Staff AI Infrastructure Site Reliability Engineer

2 months ago


Santa Clara, California, United States XPENG Motors Full time
Job Title: Senior Staff AI Infrastructure SRE

Xpeng Motors is a leading smart electric vehicle company that designs, develops, and manufactures smart EVs with advanced Internet, AI, and autonomous driving technologies. We are committed to in-house R&D and intelligent manufacturing to create a better mobility experience for our customers.

About the Role

We are seeking a Senior Staff AI Infrastructure SRE to lead the design and implementation of robust, cloud-native AI infrastructure solutions that support our autonomous driving initiatives.
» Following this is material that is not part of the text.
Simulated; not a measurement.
{"formula": "Ca4Au3Sn", "space_group": "Pmm2", "property": "relaxed structure and formation energy", "method": {"name": "r²SCAN", "program": "dft", "known_error": "On alloys and other crystals with few anions or none in our tests, it missed measured formation enthalpies by 0.05 eV per atom and volumes by 1.5% on average. Its competing phases and elements may have used any of our builds. Put on one zero, their energies agreed within 0.13 meV per atom in nine of ten, but about one magnetic run in fifty ended in another state."}, "notes": ["A learned potential took the relaxation's first steps, and DFT finished it. No distortion of lower symmetry was looked for, except any that an order of spins or orbitals brings, so the crystal may be unstable against one.", "The values with spin–orbit coupling rest on a further run, with no atom moved. All the others leave it out.", "The hull is built from a list of measured and predicted phases of these elements, in the same method. Most of those were relaxed by a learned potential and then loosely by DFT, which in a few left the potential's cell as it was.", "In our tests the cohesive energies of 22 transition metals missed by 0.4 eV per atom on average, and a compound carries its elements' errors in proportion.", "The states at the Fermi level are averaged over about 0.1 eV.", "A label such as Ca1 counts that element's sites, in the structure's order.", "The formation energy is relative to fcc Ca, fcc Au and grey Sn.", "r²SCAN puts grey tin, the reference for Sn, about 0.1 eV per atom too far below white tin, the metal (against the real difference in Mehl et al., arXiv:2010.07168). So a metal's formation energy can be about 0.1 eV too high for each Sn atom, as our fit to measured intermetallics also finds, with a wide scatter. That changes its energy above the hull only where elemental Sn is a competing phase."], "caution": "Some of these results are doubtful; see the notes after them.", "structure": {"cell": {"a": 3.98, "b": 4.687, "c": 11.258}, "sites": [["Ca", "1a", 0, 0, 0], ["Ca", "1b", 0, 0.5, 0.2931], ["Ca", "1c", 0.5, 0, 0.5016], ["Ca", "1d", 0.5, 0.5, 0.7772], ["Au", "1a", 0, 0, 0.7187], ["Au", "1b", 0, 0.5, 0.5666], ["Au", "1c", 0.5, 0, 0.2268], ["Sn", "1d", 0.5, 0.5, 0.0656]], "relaxed_in": "r²SCAN", "before_relaxation": {"source": "a calculated one from the Alexandria database", "space_group": "Pmm2", "cell": {"a": 3.909, "b": 4.777, "c": 11.391}, "sites": [["Ca", "1a", 0, 0, 0], ["Ca", "1b", 0, 0.5, 0.2964], ["Ca", "1c", 0.5, 0, 0.5048], ["Ca", "1d", 0.5, 0.5, 0.7782], ["Au", "1a", 0, 0, 0.7236], ["Au", "1b", 0, 0.5, 0.5662], ["Au", "1c", 0.5, 0, 0.2297], ["Sn", "1d", 0.5, 0.5, 0.0664]]}}, "values": {"formation_energy_eV_per_atom": -0.793, "energy_above_hull_meV_per_atom": 38, "cohesive_energy_eV_per_atom": 3.53, "band_gap_eV": 0.0, "states_at_fermi_level_per_eV_per_atom": 0.49, "unenhanced_sommerfeld_coefficient_mJ_per_K2_per_mol_of_atoms": 1.14, "density_g_per_cm3": 6.88, "volume_Å3_per_atom": 26.25, "magnetic_order": "none", "formation_energy_with_spin_orbit_eV_per_atom": -0.797, "band_gap_with_spin_orbit_eV": 0.0, "states_at_fermi_level_with_spin_orbit_per_eV_per_atom": 0.49, "dimensions_of_bonding": 3, "is_polar": true, "nearest_neighbours_Å": {"Au–Au": 2.9, "Au–Sn": 2.96, "Ca–Au": 3.08, "Ca–Sn": 3.16}, "neighbours": {"Ca1": "4 Sn at 3.16 Å, 3 Au (1 at 3.17 and 2 at 3.24 Å) and 8 Ca (4 at 3.97, 2 at 3.98 and 2 at 4.05 Å)", "Ca2": "5 Au (1 at 3.08 and 4 at 3.16 Å), 2 Sn at 3.24 Å and 8 Ca (4 at 3.87, 2 at 3.98 and 2 at 4.05 Å)", "Ca3": "7 Au (1 at 3.09, 2 at 3.15 and 4 at 3.16 Å) and 8 Ca (4 at 3.87, 2 at 3.89 and 2 at 3.98 Å)", "Ca4": "6 Au (2 at 3.10 and 4 at 3.14 Å), 1 Sn at 3.25 Å and 8 Ca (2 at 3.89, 4 at 3.97 and 2 at 3.98 Å)", "Au1 and Au2": "2 Au at 2.90 Å and 7 Ca at 3.08 to 3.17 Å", "Au3": "2 Sn at 2.96 Å and 7 Ca (1 at 3.09, 4 at 3.16 and 2 at 3.24 Å)", "Sn": "2 Au at 2.96 Å and 7 Ca (4 at 3.16, 2 at 3.24 and 1 at 3.25 Å)"}, "shortest_distances_of_other_pairs_Å": {"Sn–Sn": 3.98}, "lowest_mixture_of_other_formulas": [{"formula": "Ca3Au3Sn", "space_group": "Pnma", "share_of_atoms": 0.438, "formation_energy_eV_per_atom": -0.839, "structure_is_by_analogy": true}, {"formula": "CaAu", "space_group": "P2_1/m", "share_of_atoms": 0.375, "formation_energy_eV_per_atom": -0.853, "structure_is_by_analogy": true}, {"formula": "Ca2Sn", "space_group": "Pnma", "share_of_atoms": 0.188, "formation_energy_eV_per_atom": -0.766, "structure_is_from": "the Materials Project"}], "energy_above_that_mixture_meV_per_atom": 38}, "notes_on_the_results": {"notes": ["Another structure of this formula, one from Alexandria in space group R-3m, lies 16 meV per atom below the crystal. That structure has a formation energy of −0.809 eV per atom and 24.7 Å³ per atom, and is listed with 8 atoms in its primitive cell. On its own mesh of k-points, that structure's gap is zero in r²SCAN.", "No lower state came from starting with parallel spins."]}, "run_times": {"relaxation_and_ground_state": ["The learned potential PET-MAD, first guess at the structure, which DFT may not use (8 atoms): 10 s on 4 vCPUs (Intel Xeon).", "r²SCAN single point, 5 runs (8 atoms): from 17 s (180 k-points, light settings) to 35 s (432 k-points) on 4 vCPUs (AMD EPYC), summing to 2.3 min.", "r²SCAN relaxation (8 atoms, 192 k-points, 4 steps): 11 s on 16 vCPUs (AMD EPYC).", "r²SCAN single point with band energies (8 atoms, 210 k-points, bands at 210 k-points): 16 s on 16 vCPUs (AMD EPYC).", "r²SCAN single point with density of states (8 atoms, 96 k-points, 768-point k-mesh for the density of states): 42 s on 4 vCPUs (AMD EPYC).", "r²SCAN+SOC single point with density of states (8 atoms, 96 k-points, 768-point k-mesh for the density of states): 49 s on 16 vCPUs (AMD EPYC).", "Together these used 33 vCPU-minutes."]}}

As a key technical leader, you will be instrumental in architecting and developing scalable, secure AI infrastructure on cloud-native platforms.

Responsibilities
  • Architect and lead the development of scalable, secure AI infrastructure on cloud-native platforms to support autonomous driving technologies
  • Collaborate closely with ML teams to facilitate seamless integration and optimal performance of AI algorithms
  • Identify and address system bottlenecks and instabilities, applying innovative solutions to enhance system reliability and efficiency
  • Foster technological advancements through research and implementation of state-of-the-art AI tools and methodologies
  • Act as a key technical leader and mentor, promoting a culture of technical excellence and collaborative innovation within the AI infrastructure team
Requirements
  • Bachelor's or Master's in Computer Science, Engineering, or related technical field
  • 5+ years of experience in designing, deploying, and managing GPU clusters for high-performance computing in AI applications, particularly within cloud environments
  • Proficient in cloud services (AWS, Azure, ALI Cloud) and building containerized applications using Kubernetes and Docker
  • Strong programming skills in Python, Golang, and experience with AI/ML frameworks (TensorFlow, PyTorch)
What We Offer
  • A fun, supportive, and engaging environment
  • Opportunity to make significant impact on transportation revolution by advancing autonomous driving
  • Opportunity to work on cutting-edge technologies with top talent in the field
  • Competitive compensation package
  • Snacks, lunches, and fun activities

The base salary range for this full-time position is $220,000-$370,000, in addition to bonus, equity, and benefits. Our salary ranges are determined by role, level, and location. Within the range, individual pay is determined by work location and additional factors, including job-related skills, experience, and relevant education or training.

We are an Equal Opportunity Employer. It is our policy to provide equal employment opportunities to all qualified persons without regard to race, age, color, sex, sexual orientation, religion, national origin, disability, veteran status, or marital status or any other prescribed category set forth in federal or state regulations.